PLEASE NOTE: For the PC and operating system selection, however, there’s nothing really to say except to say except that XP is required and possibly add that SP2 (Service Pack 2) is recommended. That’s it, done.
So no fault there.
Next, I visited the Fable Sounds forum as a guest. Unfortunately, the company moved their forum to a new server in mid-November, so any technical Q&A discussion prior to that is gone (per statements on the web site). Mac users wanting to install BBB on their Mac should go to the forum and ask installation tech questions first.
I realize that Fable Sounds, like many developers, is a small company where the majority of time must be spent in development. At the same time, they could put together a specific Mac insight sheet for Logic and DP respectively and make it available as either an online forum thread (similar to what Vienna does), or a word.doc or a PDF.
My challenge to Yamaha is that the posted specs on the Steinberg site are inadequate and given the popularity of Digital Performer in the professional film community, not having tested the HALion player on the current version of DP is just plain ludicrous as it can negatively impact the sales of any company licensing the HALion player for use on the Mac. Yamaha would never accept this poor level of quality control on one of its mixers or keyboards, and it shouldn’t on its software.
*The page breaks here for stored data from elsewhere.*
Simulation summary

- SiCl2 adsorbed on Mo(111): optB88-vdW//rev-vdW-DF2 (remark: the same calculation in rev-vdW-DF2 missed its lab check on binding energies; some starts fell apart, so it may be short-lived) harmonic free energy of adsorption at 10 Pa (200 °C) -2.11 eV, harmonic free energy of adsorption at 10 Pa (300 °C) -1.86 eV, harmonic free energy of adsorption at 10 Pa (400 °C) -1.60 eV
- Al(C2H5)2F adsorbed on the Al/Co termination of CoAl(110): rev-vdW-DF2 (remark: this method missed its lab check on binding energies; some starts fell apart, so it may be short-lived) harmonic free energy of adsorption at 10 Pa (200 °C) -0.33 eV, harmonic free energy of adsorption at 10 Pa (300 °C) -0.03 eV, harmonic free energy of adsorption at 10 Pa (400 °C) 0.26 eV
- RhCl3 adsorbed on the Al/Rh termination of RhAl(110): rev-vdW-DF2 (remark: this method missed its lab check on binding energies; some starts fell apart, so it may be short-lived) harmonic free energy of adsorption at 10 Pa (200 °C) -3.23 eV, harmonic free energy of adsorption at 10 Pa (300 °C) -2.95 eV, harmonic free energy of adsorption at 10 Pa (400 °C) -2.68 eV
- Ni(CH2CHCH2)Cp adsorbed on Ni-terminated δ-Ni2Si(100) (axes b < a < c): RPBE//rev-vdW-DF2 (remark: the same calculation in rev-vdW-DF2 missed its lab check on binding energies) harmonic free energy of adsorption at 10 Pa (200 °C) 0.13 eV, harmonic free energy of adsorption at 10 Pa (300 °C) 0.43 eV, harmonic free energy of adsorption at 10 Pa (400 °C) 0.73 eV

Simulation summary

compound; symmetry; case; theory; remark; net magnetization [μB per atom]
Sc₆CoIr₃Sn₂ intermetallic; I4mm; -; DFT (PBEsol); -; 0.03
sodium manganese tin sulfide Na₂MnSnS₄; I4̄; +3% biaxial strain in the (001) plane, other dimensions held; PBE0; -; 0.00
rubidium iron fluoride RbFeF₆; R3̄m; -; vdW-DF2; -; 0.38
FeIr₇ intermetallic; Fm3̄m; at 15 GPa; BEEF-vdW; not the ground state; 0.48
Rb2MnCl4; I4/mmm; -; LMBJ; -; 0.00
Nd2AuZnSi2; P-6m2; at 2 GPa; DFT (r2SCAN); -; 1.22
MnRuNiAl intermetallic; F4̄3m; +2.25% uniaxial strain along [001]; hybrid DFT (HSE06); -; 1.14
Rb2VF4; I4/mmm; -; WC; -; 0.00
CrAl; Pm-3m; -; DFT (LDA); not the ground state; 1.26
B2 MnNi; -; +3% uniaxial strain along [001]; LAK; -; 2.44
Ta6VCr2Co3; Immm; -; DFT (PBEsol); -; 0.19
calcium cadmium copper oxide Ca₄CdCuO₆; C2/m; -; WC; doubtful: the run may have ended in a false, metastable or unconverged electronic or spin state; 0.00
Computed values

Q: What does HSE06 give for tetragonal Ru3ZnSi2 (P4/mmm, No. 123)?
A: The calculated band gap is 0.00 eV.

Q: What does r2SCAN0 give for zinc blende AlP (-1.5% biaxial strain in the (111) plane)?
A: The calculated band gap is 3.03 eV.
When unstrained AlP (F-43m) is measured, the band gap is 2.45 eV (300 K, indirect).

Q: What does HSE06 give for orthorhombic Zn3Se2Te (Imm2, No. 44)?
A: The calculated band gap is 1.99 eV.

Task: estimate the HSE06 result for monoclinic SnPbF2Br2 (Pm, No. 6).
Answer: calculated band gap 3.08 eV

Task: estimate the PBEsol result for monoclinic Pd4Sn (P2/m, No. 10).
Answer: calculated band gap 0.00 eV

Task: estimate the PBEsol+DMFT result for cubic TiCoRhCu (F-43m, No. 216).
Answer: calculated band gap 0.00 eV

Q: What does evGW0@r2SCAN give for GaBP2 (P-4m2) (at 2 GPa)?
A: The calculated band gap is 1.38 eV.

Q: What does HISS+SOC give for trigonal ordered Cd0.25Zn0.75Te (P3m1, No. 156)?
A: The calculated band gap is 1.86 eV.

Task: estimate the DD-RSH-CAM result for monoclinic ordered WS1.5Se0.5 (Pm, No. 6).
Answer: calculated band gap 1.65 eV

Task: estimate the HSE06 result for MgCdSSe (P3m1) (-1.5% biaxial strain in the (0001) plane, other dimensions held).
Answer: calculated band gap 2.43 eV

Q: What does HSE06 give for trigonal RbPbIrH6 (P3m1, No. 156) (on the lattice of CsPbIrH6)?
A: The calculated band gap is 2.84 eV.

Task: estimate the B3LYP result for trigonal MgCd2Zn3Se6 (P3m1, No. 156) (on the lattice of MgCd2Zn3S6).
Answer: calculated band gap 2.39 eV

Task: estimate the HSE06 result for orthorhombic MgInAlO4 (Imma, No. 74).
Answer: calculated band gap 4.36 eV

Q: What does HSE06 give for monoclinic Sn2PbSiO8 (C2/m, No. 12) (on the lattice of Sn2GeSiO8)?
A: The calculated band gap is 3.19 eV.

Task: estimate the WC result for rhombohedral KScSe2 (R-3m, No. 166).
Answer: calculated band gap 1.32 eV

Q: What does HSE06 give for LiHgN (R3m)?
A: The calculated band gap is 0.00 eV.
crystal & space group & method & ΔH$_{f}$ [eV/atom] \\
\hline
Ca$_{2}$Pt$_{3}$AuAl$_{4}$ & P$\bar{4}$m2 & r²SCAN & -0.99 \\
double perovskite Ba$_{2}$HoRuO$_{6}$ & - & r²SCAN & -2.78 \\
Sc4CoCu2Zn & R-3m & r²SCAN & -0.30 \\
HgSnSe & R3m & r²SCAN+rVV10 & -0.12 \\
Ca2ZnBi2 & P21/c & r²SCAN+rVV10 & -0.78 \\
CuGaAl & P4$_{2}$/mmc & r²SCAN & -0.16 \\
CaMnTi(PO$_{4}$)$_{3}$ & Cc & r²SCAN+U & -2.77 \\
Tl2SrNb2O7 & C2/m & r²SCAN+rVV10 & -2.58 \\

Calculated properties

A neutral Va_Se center (next to 3 W) in MoWSe2Te2 in P3m1 (24-atom simulation cell, with respect to the elemental phases) was studied in rev-vdW-DF2, where its E_f equals 3.4 eV.
GeSb2Se4 in R-3m was studied in DFT-PBE, where its cell volume per atom equals 25 Å^3/atom.
Within DFT-PBEsol, a neutral Va_P center (site 1 of 6) in beta-RuP4 in P-1 (30-atom cell, P-rich growth conditions) is found to have an E_f of 3.5 eV.
B1 InN (110) (9.9-Å-thick slab) was studied in MACE-MPA-0 (machine-learned potential), where its surface formation energy equals 1.5 J/m^2.
Within DFT-PBEsol, MgHgSeTe in R3m is found to have a cell volume per atom of 31 Å^3/atom.
Within HSE06@PBE, a two-dimensional (2D) nanosheet of B2O3 in R-3c (1L nanosheet) is found to have an electron affinity of 1.1 eV.
Within DFT-PBE, NiCo2VSi2 (100) in Pmn21 (7.3-Å-thick slab) is found to have a surface formation energy of 2.2 J/m^2.
Within DFT-PBE, NiCoGe2 (010) in Pmc21 (17.8-Å-thick slab) is found to have an average nearest-neighbor distance ⟨dNN⟩ of 2.335 Å, a film thickness (nucleus to nucleus) of 16.42 Å and a shortest interatomic contact of 2.295 Å.
Within DFT-r2SCAN, AlB2P3 (11-20) in P3m1 (5.1-Å-thick slab) is found to have a work function Φ of 5.5 eV.
A neutral Va_Sr center in PtSrAs in P63/mmc (24-atom simulation cell) was studied in DFT-r2SCAN, where its mean density of states in a window of roughly ±0.4 eV centred on EF equals 0.612 states/eV per atom.
Within revTPSS, a two-dimensional (2D) nanosheet of Bi2Sb2Se3Te3 is found to have a theoretical largest gap near EF of 0.756 eV and a theoretical HOMO-LUMO energy gap ΔEHL of 0.756 eV.
Zr2Hf2S4TeSe3 in P1 was studied in DFT-PBEsol, where its conduction-band effective mass equals 1.13 m₀.
Within HSE06@PBE, the (010) surface of Cd2SnO4 in Pbam (14.9 Å film) is found to have an electron affinity of 5.2 eV.
When SnS2 (P-3m1) is measured, the density is 4.5 g/cm³ (288 to 298 K). Within DFT-PBEsol, SnS2 in Fd-3m is found to have a lattice constant a of 10.36 Å, a volumetric mass density of 4.375 g/cm³, an average nearest-neighbor distance ⟨dNN⟩ of 2.572 Å and a shortest interatomic contact of 2.572 Å.
Within DFT-PBE, an Au_Ag center in L12 Pt3Ag in Pm-3m (substitution level 1/8) is found to have a lattice constant a of 3.997 Å, an average of the 12 shortest interatomic distances from the doping site of 2.832 Å and an atomic volume change ΔΩ/Ω0 of 0.120 %.
A neutral Si_i center in Si4GeC3 in P-43m (32-atom simulation cell, with respect to the elemental phases) was studied in DFT-PBE, where its E_f equals 2.4 eV.
AuRb (110) in Pm-3m (8.9-Å-thick slab) was studied in RPBE, where its VBM depth below vacuum equals 3.6 eV.
A C_N center (next to 1 Ge and 2 Si) in Ge3Si3N8 in R3 (12.5% C-doped) was studied in DFT-PBEsol (remark: doubtful), where its net spin magnetic moment per cell equals 0.200 μ_B and its maximum local spin moment equals 0.072 μ_B.
A two-dimensional (2D) nanosheet of Si3H was studied in HSE06@PBE, where its theoretical minimum direct energy gap equals 2.179 eV.
Within DFT-PBEsol, Cs2GeCS (11-20) in P-6m2 (5.3-Å-thick slab) is found to have a surface formation energy of -0.4 J/m^2.
Within DFT-PBE, SnTiZn2O6 in R3 (remark: doubtful: it includes the strain energy of another functional's geometry) is found to have a ΔE_mix vs. R3c ZnTiO3 and R3c ZnSnO3 of 13.61 meV atom⁻¹.
Li2CS2O in Cc was studied in DFT-PBEsol (remark: doubtful), where its directionally averaged hole effective mass (harmonic mean) equals 2.383 m₀.
As measured, MoWS2Se2 (alloy, P63/mmc) has an optical gap of 1.74 eV (nanostructure, UV-Vis absorbance). Within DFT-HSE06, MoWS2Se2 in P-6m2 (biaxially strained by -1.5% in the ordered crystal's own (0001) plane) is found to have a theoretical largest gap near EF of 1.448 eV and a theoretical HOMO-LUMO energy gap ΔEHL of 1.448 eV.
tetragonal ZrOS (100) (7.2-Å-thick slab) was studied in rSCAN, where its theoretical band gap equals 2.2 eV.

DFT results

According to DFT-PBEsol, BaSrGa4Te8 in C222 has an E_form of -0.74 eV atom⁻¹.

According to PET-OMat-S (machine-learned potential), CaAg4Zn2 in I4/mmm has an E_form of -0.20 eV atom⁻¹.

According to DFT-PBEsol, MgYTl in P-62m has an E_form of -0.42 eV atom⁻¹.

At the MS0 level, BaPtAuAsSb in P4/nmm shows an E_form of -0.81 eV atom⁻¹.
Sr₂(CO₃)(SeO₃) (No. 11) by PBEsol -> average volume per atom 14.1 Å^3/atom
Zn7Al (Fm-3m) by r²SCAN -> average volume per atom 14.7 Å^3/atom
TbAl₃(BO₃)₄ (No. 155) by r²SCAN -> average volume per atom 9.0 Å^3/atom; vs lab value: volume = 9.06 Å³/atom (100 K, diffraction)
AgSbS₂ (No. 43) by r²SCAN+rVV10 -> average volume per atom 21.6 Å^3/atom; vs lab value: AgSbS2 (C2/c): volume = 23.17 Å³/atom (diffraction)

DFT results

formula & symmetry & theory & formation energy [eV per atom] \\
\hline
trigonal MoCdNaF$_{6}$ & P312, #149 & r²SCAN+U & -2.73 \\
monoclinic Ni$_{4}$CuO$_{8}$ & C2/m, #12 & r²SCAN+U & -0.81 \\
trigonal NiCuO$_{2}$ & P3$_{1}$21, #152 & DFT-r2SCAN & -0.92 \\
orthorhombic MoCeB$_{4}$ & Cmmm, #65 & DFT-r2SCAN & -0.61 \\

Simulation summary

formula, symmetry, functional, result, observed
NaTeO2Br, P21/m, DFT (r2SCAN), volume 20.1 Å³/atom, -
Bi2HgF12, P-1, r2SCAN+rVV10, "electrons per atom (filled shells, F 2p) 5.5; band centre from the valence band top (filled shells, F 2p) -1.72 eV", -
CsRbFe2Se4, C2, r2SCAN+rVV10, hole mass (at 12° from c) 0.63 m_e; hole mass (along b) 1.1 m_e; hole mass (at 12° from the normal to the bc plane) 4.2 m_e, -
Ca3La2Pd2, C2/m, DFT (r2SCAN), field gradient Vzz (La) 3.45 ×10²¹ V/m²; field gradient's asymmetry (La) 0.50; quadrupole coupling size (La) 17.2 MHz; highest NQR line (La) 3.59 MHz; field gradient Vzz (Pd) -11.4 ×10²¹ V/m²; field gradient's asymmetry (Pd) 0.47, -
C13H8O3S, C2/c, r2SCAN+rVV10, "electrons per atom (filled shells, C 2p) 2.8; band centre from the valence band top (filled shells, C 2p) -4.33 eV; electrons per atom (filled shells, H 1s) 0.7; band centre from the valence band top (filled shells, H 1s) -5.20 eV; electrons per atom (filled shells, O 2p) 4.7; band centre from the valence band top (filled shells, O 2p) -2.85 eV", -
K2ZrO3, Pnma, DFT (r2SCAN), shear modulus 25.0 GPa; Young's modulus 64.4 GPa; Poisson ratio 0.29; density 3.38 g/cm³; hydrostatic bulk modulus 48.8 GPa; universal anisotropy index 1.2, "density 3.3 g/cm³ (single crystal, X-ray density, X-ray diffraction)"
Mg2Cu2Zn, C2/c, DFT (r2SCAN), reflectance (450 nm) 73 %; reflectance (550 nm) 79 %; reflectance (633 nm) 80 %; reflectance (650 nm) 81 %, -
orthorhombic I, Cmce, r2SCAN+rVV10, calculated least direct gap slope with log volume -0.55 eV; hydrostatic bulk modulus 12.6 GPa, "bulk modulus 8.4 GPa (isothermal, piston-cylinder compression)"
CaPb2As2O6, C2/m, DFT (r2SCAN), field gradient Vzz (As) -23.9 ×10²¹ V/m²; field gradient's asymmetry (As) 0.52; quadrupole coupling size (As) 180 MHz; highest NQR line (As) 93.9 MHz, -
Ni3AuAs8, R-3, DFT (r2SCAN), permittivity at 633 nm (ε1) 14; permittivity at 633 nm (ε2) 37, -
TiPd9In2, P4/mmm, DFT (r2SCAN), absorption of a small sphere in water (400 to 700 nm) 12 μm²/μm³; absorption of a small sphere in water (700 to 1350 nm) 3.2 μm²/μm³, -
WNiIr2, I4/mmm, DFT (r2SCAN), mean Bader basin volume (W) 12.4 Å³; mean Bader basin volume (Ni) 10.2 Å³; mean Bader basin volume (Ir) 16.1 Å³, -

Calculated properties

Compound & Case & Theory & Transition-state interatomic distance of the Si–C bond made in the reaction [angstrom] & Transition-state interatomic distance of the H–Si bond made in the reaction [angstrom] & TS bond length of the Si–H bond that is cleaved [angstrom] & Lower bound on the imaginary vibrational wavenumber of the transition state [cm⁻¹] \\
\hline
otherwise H-passivated 4H-SiC(000-1) surface with bilayer-high steps & reaction SiH4(g) → SiH3* + H* (dissociative adsorption; SiH3 goes to the C atom and H to the Si atom) at an atom of a step's edge and a top atom bonded to it (bare Si and bare C), 2.62 nm² simulation cell & r²SCAN+rVV10 & 2.68 & 1.76 & 1.60 & 150 \\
Simulation summary

1. CaClPS2Zn3 (Immm): r2SCAN (remark: doubtful: the cell and its end members may not have kept one structure) ΔE_mix vs. I4/mmm Ca4PS2Cl and I4/mmm Zn4PS2Cl 64.58 meV atom⁻¹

Fable Sounds has the responsibility, too, of posting up-to-date system requirements on their site, and then getting the specs to their distributor, SONiVOX. But there is one other concern. Look carefully at the screenshot and you’ll see: Broadway Performer™ works on both PC and Mac (Intel Mac not yet supported).
Broadway Performer™ is Fable Sounds patent pending proprietary MIDI processing system. Again, they need to post more detailed system requirements for Mac usage.
You can read a review of BBB at Sound On Sound online. It was installed on a PC, and knowing the technical competence of my colleagues at SOS, if there were something afoot with the PC version, they would have said so.
WHATEVER HAPPENDED TO THE MIDEX 8 AND THE MIDEX 3
Prior to the Yamaha purchase of Steinberg, Steinberg SX customers were told that for the most accurate MIDI sync, they needed to get the MIDEX 8 because only the MIDEX 8 handled LTB, Linear Time Base communication protocol. You can read about it at Steinberg Canada . For SMPTE, you then needed Nuendo TimeBase.
If you follow the links, they lead to Steinberg Canada. I checked, and both pieces of equipment are still listed. But they aren’t listed on the Steinberg.net web site.
Today, Cubase users are told to use MOTU or M-Audio MIDI interfaces.
Well, wait a minute. What happened to LTB? Is it no longer implemented in Cubase 4? Was it ever really needed in the first place? Since Yamaha manufactures hardware, why aren’t the MIDEX products on the Steinberg.net web site?
Lots of questions with needed answers. The information presented came directly from owners of the program. Yamaha Steinberg, Fable Sounds or SONiVOX are welcomed to send in any comment or insight desired and FMW will publish it exactly as written.